But, dear reader, how do you feel about interruptions? Would it bother you if in the thick of this steamy story of sexual obsession, the narrator butts in to solicit your opinion, discuss a plot decision or opine on some bit of literary trivia? If so, consider yourself forewarned. There are five chapters, each titled “Digression” and numbered one through five, devoted to doing just this, which may challenge your staying power.

“Peekaboo, I see you, out there in the world holding this book,” the narrator calls out cheekily, addressing us for the first time. She drops clues to her identity: “You don’t really believe, do you, that I’m anyone but a writer pretending to invent a character,” adding elsewhere that she “might very well be you.” Seductive one moment (“I stand here … offering you myself in all my guises”) and dismissive the next (“Perhaps you are not the reader I want after all”), our narrator is as skillful an orchestrator of emotion as Howard himself.


If you’re like me, you might not be a fan of metafiction. I follow Hansel and Gretel into the woods because I’m curious about their fate, not to know why the Brothers Grimm chose gingerbread as construction material. Simply put, I read for the transportive magic, not the trick. But here’s the shocker: Thanks to Merkin’s literary legerdemain and stylish prose, her ruminative digressions — about memory, subjectivity and the interplay between reality and fiction — contribute as much to the book’s artistic, emotional and intellectual payoff as her story does. There is delight in each intrusion, of the sort that I experience on a leisurely Sunday morning when I’m able to wake up only to fall back to sleep again, taking pleasure in crossing the boundary of consciousness.

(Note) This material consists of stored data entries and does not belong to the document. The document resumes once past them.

Computed values

compound & space group & case & method & remark & result & measured \\
\hline
TiWO$_{2}$(PO$_{4}$)$_{2}$ & Pc, #7 & - & r2SCAN+rVV10 & - & max. Brillouin FOM (n⁷p²/ρv) 246.1 10⁻⁹ m² s/kg; dn_avg/dP 3.68 10⁻³ per GPa; maximum stress-optic coefficient 9.07 per TPa; maximum acousto-optical figure of merit n⁶p²/(ρv³) for longitudinal sound waves 3.70 10⁻¹⁵ s³/kg & - \\
MgPdSn & Pnma, #62 & - & r2SCAN & - & crystal density 6.64 g/cm³; energy above the convex hull of competing phases 29 meV per atom; cohesive energy (E$_{coh}$) 3.54 eV per atom; Fermi-level density of states 0.38 per eV per atom & - \\
Li2P2S6 & C2/m & - & r2SCAN+D4 & - & cell volume per atom 21 A^3/atom & volume 20.67 Å³/atom (diffraction) \\
LaTeCl & P4/nmm, #129 & - & r2SCAN & without LO-TO splitting & maximum zone-center phonon frequency (no LO-TO splitting) 234 1/cm & - \\
CsKCl$_{2}$F$_{2}$ & P4/mmm, #123 & - & r2SCAN, of the electrons alone, at long wavelengths & - & refr. index 1.600; birefringence 0.411 & - \\
Pb2ScF7 & Immm & - & HSE06 & - & calculated band gap 5.2 eV & - \\
Y2CBr2 & R-3m & - & rev-vdW-DF2 & - & magnetization M 0.0 Bohr magnetons per atom & - \\
Cs$_{2}$SnH$_{2}$F$_{4}$ & I4/mmm, #139 & - & r2SCAN+rVV10 & - & ¹¹⁹Sn quadrupole splitting 3.45 mm/s & - \\
γ-Sn$_{3}$N$_{4}$ & - & - & HSE06 & - & magnetization M 0.0 Bohr magnetons per atom & - \\
WMo$_{2}$Te$_{6}$ & P$\bar{6}$m2, #187 & - & r2SCAN+D4 & or more & maximum directional electron effective mass 50 m₀; effective hole mass m$_{h}$* along the direction of largest mass 50 m₀ & - \\
InAlS3 & Cc & - & the Wannier-Mott model (on r2SCAN's masses and permittivity) & - & effective Bohr radius of the Mott-Wannier exciton 12.2 Å; Wannier–Mott exciton Rydberg energy Ry* 0.113 eV & - \\
γ-GaSe & - & - & r2SCAN+rVV10 & - & average electron effective mass 0.26 m₀ & GaSe (phase not stated): electron mass 0.17 m_e (in the basal plane, direct-gap conduction band minimum) \\
CsLaNb2O7 & Pmc21 & - & r2SCAN & - & cell volume per atom 16 A^3/atom & CsLaNb2O7 (P4/mmm): volume 15.49 Å³/atom (296 K, diffraction) \\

“22 Minutes of Unconditional Love” is an arresting novel that explores the alchemy of contradictions that exist in all great works of literature. Observant and witty, Merkin makes each sentence pack a provocative wallop. So, come for the promise of a compulsively readable novel — “Obsession makes for good copy,” the narrator tells us — and stay for a fascinating lesson on the making of art.